▶ _Task goal_
With the first line below as the start and the line containing "DFT-HSE06, -, 1.78" as the end, copy every line between them exactly, ends included.

Recorded data:
Compound, Symmetry, System, experiment, Theory, Remark, Net moment [μB per atom]
NbCrW4CN5, "Pm, No. 6", -, -, DFT-HSE06, -, 0.21
rock-salt neptunium nitride, -, -, "saturation moment per atom = 0.7 μB (NaCl type, extrapolated to 0 K)", DFT-HSE06, -, 1.78
MnFe2Pd2Ni7, "Pmm2, No. 25", -3% biaxial strain in the (001) plane, -, DFT-PBEsol, -, 1.16
MoMnIr2, "P4/mmm, No. 123", -, -, DFT-PBEsol, -, 0.27
ScMnPt2, "P4/mmm, No. 123", -2.4% biaxial strain in the (001) plane, -, TM, -, 0.96
CoPd2Ni2, "I4mm, No. 107", -, -, HSE12, -, 0.99
RePtS3Se, "P3m1, No. 156", on the lattice of TaPtS3Se, -, DFT-HSE06, -, 0.16
Ta2VS2Se4, "P3m1, No. 156", -, -, r²SCAN+rVV10, "doubtful: the cells may be in different spin or electronic states, so their differences needn't come from the stated change", 0.12
MgCo2O3, "C2/m, No. 12", -, -, DFT-r2SCAN, -, 1.00
Ta2Fe3Ni4, "C2/m, No. 12", -, -, DFT-r2SCAN, -, 0.88
SnMnO4, "P21/c, No. 14", -, -, DFT-r2SCAN, -, 0.00
Mn2CoPd9, P4/mmm, -, -, DFT-r2SCAN, -, 1.07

HSE06 hybrid DFT predicts that TlLiSO₄ (space group #173) has a volume of 15.4 Å³ per atom.
r2SCAN meta-GGA gives ReSnCl₆ (space group #146) a volume of 28.8 Å³ per atom.
r2SCAN+U predicts that Fe₄Na₅O₉ (space group #164) has a volume of 10.8 Å³ per atom.
r2SCAN meta-GGA predicts that Al₃Zr₅ (space group #140) has a volume of 20.7 Å³ per atom.
DFT (PBE) predicts that W₂AlLiN₄ (space group #164) has a volume of 9.4 Å³ per atom.
r2SCAN meta-GGA predicts that K2PbGeO4 (space group R3m) has a volume of 18.2 Å³ per atom.
r2SCAN meta-GGA gives La₃SiBi₂ (space group #12) a volume of 34.6 Å³ per atom.
r2SCAN meta-GGA predicts that LuTl₃I₆ (space group #5) has a volume of 47.4 Å³ per atom.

Ca<sub>3</sub>La<sub>2</sub>Ni<sub>7</sub> [P-3m1] | r²SCAN+rVV10 (remark: the magnetic order is undecided) | net magnetization: 0.01 μB/atom
BeGa<sub>2</sub>O<sub>4</sub> [Pnma] | r2SCAN | net magnetization: 0.00 μB/atom
SrCdS2 [R-3m] | r²SCAN+rVV10 | net magnetization: 0.00 μB/atom
In<sub>3</sub>Nb<sub>2</sub>O<sub>4</sub> [P-3m1] | r²SCAN+rVV10 | net magnetization: 0.00 μB/atom
lanthanum copper oxytelluride (LaCuOTe) [P4/nmm] | r2SCAN | net magnetization: 0.00 μB/atom
RbKCuP [Pbcm] | r²SCAN+rVV10 | net magnetization: 0.00 μB/atom
Sr<sub>3</sub>Pd [P2<sub>1</sub>/c] | r²SCAN+rVV10 | net magnetization: 0.00 μB/atom
OsIr [Pmma] | r2SCAN | net magnetization: 0.00 μB/atom
Ba<sub>3</sub>Cr<sub>2</sub>S<sub>6</sub> [R-3c] | r2SCAN | net magnetization: 0.00 μB/atom
LiGeS<sub>2</sub> [P-1] | HSE06 | net magnetization: 0.00 μB/atom
FeCrO<sub>3</sub> [R32] | r²SCAN+U | net magnetization: 0.00 μB/atom
MnScAlO<sub>4</sub> [Pnma] | r²SCAN+U | net magnetization: 0.00 μB/atom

First-principles data

TlTmTe₂ (R3̄m) by DFT (PBEsol) → energy to lift an f electron into the empty bands, in the Hubbard-I limit 6.1 eV
Ti₂V₄O₉ (C2/c) by r2SCAN+U+rVV10 → shear modulus 88 GPa, Young's modulus 232 GPa
Ba₂GaHP₄O₁₄ (P1̄) by r2SCAN+rVV10 → calculated band gap 6.19 eV
SrCaYBiO₆(110) (P1̄) by DFT (r2SCAN) → surface energy 1.18 J/m²
KMnO₂ (C2/m) by r2SCAN+U → formation energy -1.94 eV per atom
RbGaTe2 (I4/mcm) by hybrid DFT (HSE06) → calculated least direct gap 1.96 eV, calculated band gap with spin-orbit coupling 1.39 eV, density 4.84 g/cm³, energy above competing phases 26 meV/atom
ScMoO4 (C2/m) by DD-RSH-CAM with spin-orbit coupling → calculated band gap 2.29 eV
dolomite-type BaSn(BO₃)₂ by hybrid DFT (HSE06) → magnetic moment 0.00 μB per atom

With r2SCAN, we obtain for interstitial N in a stack of a-HfO2 between W(110) electrodes, O-enriched by 6.2 per nm² (at interface 1, 1.3 Å away from the last atomic plane of the electrode, 8.8×10¹³ cm⁻²) (remark: one site in one model) a number of Bader electrons that the electrode gains from the defect of -1.33, a length of the N atom's shortest bond, to W of 2.07 Å and a Bader charge of the N atom of -1.64 e.
With PBEsol, we obtain for H at O's lattice site in an m-HfO2(010) stack between TiN(001) electrodes (1.8 Å from the outermost atomic plane of the electrode at interface 1, coordinated by 3 Hf and 1 Ti, 9.4×10¹³ cm⁻²) (remark: one site in one model) a number of Bader electrons that the electrode gains from the defect of 0.44 and a Bader charge of the H atom of -0.57 e.
With r2SCAN, we obtain for interstitial nitrogen in an amorphous SiO2 stack between TaN(001) electrodes, enriched by 4.0 O per nm² (at interface 1, 2.0 Å away from the last atomic plane of the electrode, 8.0×10¹³ cm⁻²) (remark: one site in one model) a number of Bader electrons that the electrode gains from the defect of -1.17, a length of the N atom's shortest bond, to Si of 1.69 Å and a Bader charge of the N atom of -1.62 e.
With LAK, we obtain for N replacing O in the TiN(001)/m-ZrO2(010)/TiN(001) stack with 5.5 additional O per square nanometre (0.7 Å from the outermost atomic plane of the electrode at interface 1, coordinated by 1 Ti and 2 Zr, 9.2×10¹³ cm⁻²) (remark: one site in one model; the defect moves or rebonds away from this site; includes another atom's leaving its site) a number of Bader electrons that the electrode gains from the defect of 0.11 and a Bader charge of the N atom of -1.00 e.
With LAK, we obtain for an O vacancy in a stack of orthorhombic Hf0.5Zr0.5O2 between TiN(111) electrodes (1.1 Å from the electrode's outer plane at interface 1, at a site bonded to 3 Ti + 1 Zr, 6.3×10¹³ per cm²) (remark: one site in one model) a number of Bader electrons that the electrode gains from the defect of 0.77.
Calculations on O interstitial in an O-enriched TaN(001)/a-Al2O3/TaN(001) stack (+4.8 O/nm²) (at interface 2, 2.0 Å away from the last atomic plane of the electrode, 8.0×10¹³ cm⁻²) with r2SCAN (remark: one site in one model; the defect moves or rebonds away from this site) yield a number of Bader electrons that the electrode gains from the defect of -0.77, a length of the O atom's shortest bond, to Ta of 1.77 Å and a Bader charge of the O atom of -1.19 e.
With HSE06, we obtain for N on O's site in a stack of amorphous HfO2 between TaN(001) electrodes (2.1 Å from the electrode's outer plane at interface 1, at a site bonded to 3 Hf + 1 Ta, 8.0×10¹³ per cm²) (remark: one site in one model) a number of Bader electrons that the electrode gains from the defect of -0.38 and a Bader charge of the N atom of -1.77 e.
With HSE06, we obtain for O vacancy (V_O) in an MIM stack of amorphous Ta2O5 with TiN(001) electrodes, 5.2 more O atoms/nm² (in the a-Ta2O5 dielectric, 4.2 Å from the terminating plane of the electrode at interface 2, first shell of 2 Ta, density per area 8.6×10¹³ cm⁻²) (remark: one site in one model; only metastable here) a number of Bader electrons that the electrode gains from the defect of 0.00 and a shortest distance across the vacancy, Ta-Ta of 3.03 Å.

Computed values

Compound, Symmetry, Functional, Remark, Net magnetic moment [μB/atom]
TbNi2Sn, "Fm-3m, No. 225", DFT-r2SCAN, 4f moments left out, 0.00
ScPdAu3, "Cm, No. 8", DFT-r2SCAN, -, 0.00
Tl2BaS2, "P-3m1, No. 164", DFT-r2SCAN, -, 0.00
LuScS3, "Pmmn, No. 59", DFT-r2SCAN, -, 0.00
Ga2Se3, "C2/m, No. 12", r²SCAN+D4, -, 0.00
La2NiPdI, "Cm, No. 8", DFT-r2SCAN, -, 0.00
Ca2ScS3, P-3m1, DFT-r2SCAN, -, 0.00
PdGeSb, "P2_13, No. 198", DFT-r2SCAN, -, 0.00
Cu3Se2S, "Cmcm, No. 63", r²SCAN+rVV10, -, 0.00
beta-Hg(IO3)2, -, r²SCAN+rVV10, -, 0.00
Mg2ZnP2, "P3m1, No. 156", DFT-r2SCAN, -, 0.00
Tl3I2Br, "Cmmm, No. 65", r²SCAN+rVV10, -, 0.00
RbLiMg2F6, "P4/mmm, No. 123", DFT-r2SCAN, -, 0.00
Mg2PbP2, "Pnma, No. 62", DFT-r2SCAN, -, 0.00
SiOF2, Pnma, r²SCAN+rVV10, -, 0.00
cubic CdO2, "Pa-3, No. 205", DFT-HSE06, -, 0.00
LiScCu2Sb2, P-4m2, DFT-HSE06, -, 0.00
KNbN2, I-42d, DFT-HSE06, -, 0.00
Au2AgIn, "Pmmn, No. 59", DFT-r2SCAN, -, 0.00
Rh2MoO6, "P4_2/mnm, No. 136", r²SCAN+U, -, 0.00
CsBrO3, "R3m, No. 160", DFT-r2SCAN, -, 0.00
LiBe2O2, R-3m, r²SCAN+rVV10, -, 0.00
LaNi2B2C, "I4/mmm, No. 139", DFT-PBEsol, -, 0.00
Cs2KSc3Hf2S10, "C2/m, No. 12", r²SCAN+rVV10, -, 0.00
Formula & Symmetry & Case & Method & Remark & Highest zone-center phonon frequency [cm-1] \\
\hline
NbMo2Se2Te4 & P3m1 & -3% biaxial strain in the (0001) plane & r²SCAN+rVV10 & without LO-TO splitting & 311 \\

Simulation summary

Formula & Symmetry & Functional & Result \\
\hline
CsRb4Ca2As3 & I4/mmm & PBE & formation energy from the elements -0.54 eV/atom \\
As$_2$Ga$_6$InSb$_5$ & R3m, No. 160 & PET-OMAD-S (machine-learned potential) & c$_{44}$ 23.13 GPa; polycrystalline Poisson's ratio ν (Hill average) 0.278; empirically predicted hardness H$_V$ 4.008 GPa \\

Simulation summary

With DFT-PBE, we obtain for Ti3O2 (Cmmm) a net magnetization of 0.0 μB/atom.
Calculations on FePtGe2 (C2/m) with DFT (r2SCAN) yield a net magnetization of 0.0 μB/atom.
With DFT-PBE, we obtain for GdPt (Pnma) a net magnetization of 0.0 μB/atom. As measured, it has a saturation moment per atom of 3.35 μB (polycrystal, 4.2 K, spontaneous magnetization).
Calculations on MgAuScS3 (R3m) with r²SCAN+rVV10 yield a net magnetization of 0.0 μB/atom.
Calculations on RbCu3O2 (C2/c) with DFT-PBEsol yield a net magnetization of 0.0 μB/atom.
With DFT (r2SCAN), we obtain for Yb2SnF6 (R-3m) a net magnetization of 0.0 μB/atom.
With DFT (r2SCAN), we obtain for Cu3FeSnS5 (C222) a net magnetization of 0.0 μB/atom.
Calculations on AgMn3O6 (P2/m) with r²SCAN+U yield a net magnetization of 1.0 μB/atom.
Calculations on RaHfF6 (R-3m) with r²SCAN+rVV10 yield a net magnetization of 0.0 μB/atom.
With r²SCAN+U+rVV10, we obtain for Tl2MnF5·H2O (Cmcm) a net magnetization of 0.0 μB/atom.
Calculations on TlCa2IrO6 (C2/m) with DFT (r2SCAN) yield a net magnetization of 0.0 μB/atom.
Calculations on K2AgMnCl6 (P21/c) with DFT-PBE yield a net magnetization of 0.4 μB/atom.
Calculations on Ba3MnFe2O9 (P63mc) with hybrid DFT (HSE06) yield a net magnetization of 0.3 μB/atom.
Calculations on LiV2I6 (Fdd2) with r²SCAN+rVV10 yield a net magnetization of 0.6 μB/atom.
With r²SCAN+rVV10, we obtain for FePSe3 (P-1) a net magnetization of 0.0 μB/atom.
With r²SCAN+D4, we obtain for (C2N4Cl2)(Cl2) (P-1) a net magnetization of 0.0 μB/atom.
With DFT (r2SCAN), we obtain for TiNi4P2 (P42/mnm) a net magnetization of 0.1 μB/atom.
Calculations on CaY3H6 (P-3m1) with DFT-PBE yield a net magnetization of 0.0 μB/atom.
Calculations on LiInSi2O6 (C2/c) with hybrid DFT (HSE06) yield a net magnetization of 0.0 μB/atom.
Calculations on Hf2MnCu (P4/mmm) with DFT (r2SCAN) yield a net magnetization of 0.5 μB/atom.
Calculations on MgCdAs4 (F222) with DFT (r2SCAN) yield a net magnetization of 0.0 μB/atom.
Calculations on ReO2 (P42/mnm) with DFT (r2SCAN) yield a net magnetization of 0.0 μB/atom.
With DFT (r2SCAN), we obtain for LiCoPdF6 (C2/m) (remark: the magnetic order is undecided) a net magnetization of 0.0 μB/atom.
With DFT-PBE, we obtain for Y3Cu3Sb4 (I-43d) a net magnetization of 0.0 μB/atom.
Calculations on K4S3 (R-3m) with r²SCAN+rVV10 yield a net magnetization of 0.0 μB/atom.
Calculations on SrMg2As2 (P-3m1) with DFT-PBE yield a net magnetization of 0.0 μB/atom.
With DFT (r2SCAN), we obtain for CdSn2 (P6/mmm) a net magnetization of 0.0 μB/atom.
Calculations on silver thioantimonite (R3) with DFT (r2SCAN) yield a net magnetization of 0.0 μB/atom.
Calculations on A15 Mo3Os (Pm-3n) with DFT (r2SCAN) yield a net magnetization of 0.0 μB/atom.
With DFT (r2SCAN), we obtain for NaPr2OsO6 (P21/c) (remark: 4f moments left out) a net magnetization of 0.0 μB/atom.
With optB86b-vdW, we obtain for LiOH·H2O (Pmn21) a net magnetization of 0.0 μB/atom.
With r²SCAN+rVV10, we obtain for NaLuSe2 (R-3m) a net magnetization of 0.0 μB/atom.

We ran BEEF-vdW on a neutral H interstitial defect (Hᵢ) in Y₂Fe₃Al [No. 194] (36-atom cell, from the pure elements) (remark: doubtful: it includes the strain energy of another functional's geometry) and found that its formation energy is -0.28 eV. We ran HSE06 on a neutral Cr vacancy (site 1 of 2) in MgFeCr4O8 [Imm2] (28-atom cell, from the pure elements) (remark: doubtful: it includes the strain energy of another functional's geometry) and found that its formation energy is 5.89 eV.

Calculated properties

Al3InP3As [C2, #5], point defect V_{In}⁰, 48-atom cell, from the pure elements | DFT (r2SCAN) | formation energy 3.52 eV
Mg3Rh2PdIn3 [P-62m], neutral In vacancy, 27-atom cell, from the pure elements | hybrid DFT (HSE06) (remark: doubtful: it includes the strain energy of another functional's geometry) | formation energy 1.87 eV
GaIr2Ta [P4/mmm, #123], point defect H_{i}⁰, 32-atom cell, from the pure elements | DFT (r2SCAN) | formation energy 0.20 eV
RhFe5 [P-3m1, #164], point defect V_{Fe}⁰ (site 3 of 3), 36-atom cell, Fe-rich | DFT (r2SCAN) (remark: doubtful: it includes the strain energy of another functional's geometry) | formation energy 1.89 eV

Computed values

crystal; space group; system; theory; remark; electron affinity [eV]
K2AgAuS2; C2/m; (010) surface, 12.6 Å film; TM; -; 2.53
SnGeO3; P2_1/c; two-dimensional structure, number of layers: 1; DFT-HSE06; -; 3.08
AuBa2Sb (110); Fm-3m; film thickness 14.3 Å; DFT-PBEsol; -; 2.65
SnPbSSe (10-10); R-3m; film thickness 6.0 Å; rMS-RPBEl; -; 3.90
In2PSb (010); Cm; film thickness 10.9 Å; DFT-HSE06; -; 3.80
Ba2SeTe (110); P4/mmm; film thickness 16.9 Å; DFT-r2SCAN; -; 2.41
PbScIO6 (11-20); P312; film thickness 10.7 Å; HSEsol; -; 4.56
ScTlGeCl6; P312; (11-20) surface, 6.7 Å film; DFT-HSE06; -; 3.00
ZrICl; C2/m; two-dimensional structure, 2L; revTPSS; -; 3.46
Al3GaP3As; -; slab model of the (11-20) surface, around 10 Å in thickness, indices relative to the ordered structure's axes, outermost As exchanged for Sb; DFT-HSE06; -; 3.69
ZnCu2Sr2O2Se2 (100); I4/mmm; film thickness 6.0 Å; DFT-HSE06; -; 2.86
Li2NbVSe4; P-6m2; (11-20) surface, 8.6 Å film; HSE12s; doubtful; 4.46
{"formula": "LaBi2O4Cl", "sg": "P4/mmm, #123", "xc": "r2SCAN shifted to the HSE06 gap", "refractive index at long wavelengths": 2.23, "electronic permittivity": 4.97, "refractive index at 589 nm": 2.32, "birefringence at long wavelengths": 0.121, "birefringence at 589 nm": 0.127, "onset of direct absorption at 1 per μm [eV]": 2.88}
{"formula": "Sc3Np(BO3)4", "sg": "C2, #5", "xc": "r2SCAN shifted to the HSE06 gap", "refractive index at long wavelengths": 1.80, "electronic permittivity": 3.25, "refractive index at 589 nm": 1.83, "birefringence at long wavelengths": 0.068, "birefringence at 589 nm": 0.072, "Abbe number": 49}
{"formula": "Rb4Y3ScS8", "sg": "R-3m, #166", "xc": "r2SCAN+rVV10 shifted to the HSE06 gap", "refractive index at long wavelengths": 2.17, "electronic permittivity": 4.70, "refractive index at 589 nm": 2.27, "birefringence at long wavelengths": 0.088, "birefringence at 589 nm": 0.114, "Abbe number": 14}
{"formula": "antifluorite Li6CoO4", "xc": "r2SCAN+U shifted to the HSE06 gap", "refractive index at long wavelengths": 1.71, "electronic permittivity": 2.93, "refractive index at 589 nm": 1.74, "birefringence at long wavelengths": 0.023, "birefringence at 589 nm": 0.025, "Abbe number": 36}
{"formula": "K2NaBrF2", "sg": "P4/mmm, #123", "xc": "r2SCAN shifted to the HSE06 gap", "refractive index at long wavelengths": 1.53, "electronic permittivity": 2.33, "refractive index at 589 nm": 1.54, "birefringence at long wavelengths": 0.004, "birefringence at 589 nm": 0.003, "Abbe number": 47}
{"formula": "Ca5VN5", "sg": "Pbcm", "xc": "r2SCAN shifted to the HSE06 gap", "refractive index at long wavelengths": 2.39, "electronic permittivity": 5.71, "refractive index at 589 nm": 2.57, "birefringence at long wavelengths": 0.040, "birefringence at 589 nm": 0.042, "Abbe number": 9.3}
{"formula": "YCuS2", "sg": "P-421m, #113", "xc": "r2SCAN shifted to the HSE06 gap", "refractive index at long wavelengths": 2.58, "electronic permittivity": 6.68, "refractive index at 589 nm": 2.81, "birefringence at long wavelengths": 0.147, "birefringence at 589 nm": 0.184, "onset of direct absorption at 1 per μm [eV]": 2.57}
{"formula": "C12H12Cl2GaN", "sg": "P21", "xc": "r2SCAN+rVV10 shifted to the HSE06 gap", "refractive index at long wavelengths": 1.80, "electronic permittivity": 3.23, "refractive index at 589 nm": 1.85, "birefringence at long wavelengths": 0.097, "birefringence at 589 nm": 0.112, "Abbe number": 18}
{"formula": "KYP2O7", "sg": "Cmcm, #63", "xc": "r2SCAN shifted to the HSE06 gap", "refractive index at long wavelengths": 1.59, "electronic permittivity": 2.52, "refractive index at 589 nm": 1.60, "birefringence at long wavelengths": 0.026, "birefringence at 589 nm": 0.027, "Abbe number": 72}
{"formula": "Fr2KHoCl6", "sg": "Fm-3m, #225", "xc": "r2SCAN+rVV10 shifted to the HSE06 gap", "remark": "4f levels left out", "refractive index at long wavelengths": 1.66, "electronic permittivity": 2.77, "refractive index at 589 nm": 1.69, "Abbe number": 45, "onset of direct absorption at 1 per μm [eV]": 6.60, "calculated onset above band gap [eV]": 0.19}
{"formula": "CsTlZnCl4", "sg": "P21/m, #11", "xc": "r2SCAN shifted to the HSE06 gap + SOC", "refractive index at long wavelengths": 1.82, "electronic permittivity": 3.32, "refractive index at 589 nm": 1.86, "birefringence at long wavelengths": 0.039, "birefringence at 589 nm": 0.045, "Abbe number": 29}
{"formula": "BaCu2HfSe4", "sg": "I222, #23", "xc": "r2SCAN+rVV10 shifted to the HSE06 gap", "refractive index at long wavelengths": 2.58, "electronic permittivity": 6.65, "refractive index at 589 nm": 2.89, "birefringence at long wavelengths": 0.033, "birefringence at 589 nm": 0.141, "onset of direct absorption at 1 per μm [eV]": 2.25}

{"formula": "Ge₅S₂Se₂Te", "sg": "R3̄m", "xc": "GGA-PBEsol", "volume [Å³/atom]": 21.3}
{"formula": "SnGeS₃Se", "sg": "P1", "case": "under biaxial strain of +3% in the (001) plane", "xc": "r2SCAN meta-GGA", "volume [Å³/atom]": 28.2}
{"formula": "NbMo5N6", "sg": "C2/m", "case": "-3% uniaxial strain along [001]", "xc": "PET-OMat-S (machine-learned potential)", "volume [Å³/atom]": 10.1}
{"formula": "TiNbHf₂O₈", "sg": "P4̄m2", "xc": "MACE-MPA-0 (machine-learned potential)", "volume [Å³/atom]": 10.9}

DFT results

cubic thallium iridate (space group Fd-3m), neutral O vacancy defect by r2SCAN => change in total cell magnetization due to one vacancy -2.93 μ_B
hexagonal Sr3CoN3 (space group P6_3/m), neutral N vacancy defect by r2SCAN => change in total cell magnetization due to one vacancy 1 μ_B
trigonal KNbTeO6 (space group P312), neutral O vacancy defect by r2SCAN => change in total cell magnetization due to one vacancy 0.00 μ_B
triclinic NiCr3Ru4(BO3)8 (space group P1), neutral O vacancy defect by r2SCAN => change in total cell magnetization due to one vacancy -1.16 μ_B
Si7C7H9 (space group C2/m), neutral Si vacancy by r2SCAN => change in total cell magnetization due to one vacancy 0.00 μ_B
cubic Ba7Ta8O24 (space group Pm-3m), neutral O vacancy defect by r2SCAN => change in total cell magnetization due to one vacancy 0.00 μ_B
orthorhombic Pb2HfO6 (space group Pbcn), neutral O vacancy defect by r2SCAN => change in total cell magnetization due to one vacancy 0.00 μ_B
tetragonal Ag2PbBeS4 (space group I-4), neutral Ag vacancy defect by r2SCAN+rVV10 => change in total cell magnetization due to one vacancy 0.00 μ_B
hexagonal TiNiRh2 (space group P6_3/mmc), neutral Ti vacancy defect by r2SCAN => change in total cell magnetization due to one vacancy 0.79 μ_B
Ca2FeAlO6 (space group P21/c), neutral O vacancy by r2SCAN => change in total cell magnetization due to one vacancy 1.99 μ_B
Sr2HoOsO6 (space group I4/m), neutral O vacancy by r2SCAN (remark: 4f moments left out) => change in total cell magnetization due to one vacancy 0.00 μ_B
triclinic MgAl3PTe4 (space group P1), neutral Mg vacancy defect by r2SCAN => change in total cell magnetization due to one vacancy 2 μ_B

▶ _Solution to this task_
Compound, Symmetry, System, experiment, Theory, Remark, Net moment [μB per atom]
NbCrW4CN5, "Pm, No. 6", -, -, DFT-HSE06, -, 0.21
rock-salt neptunium nitride, -, -, "saturation moment per atom = 0.7 μB (NaCl type, extrapolated to 0 K)", DFT-HSE06, -, 1.78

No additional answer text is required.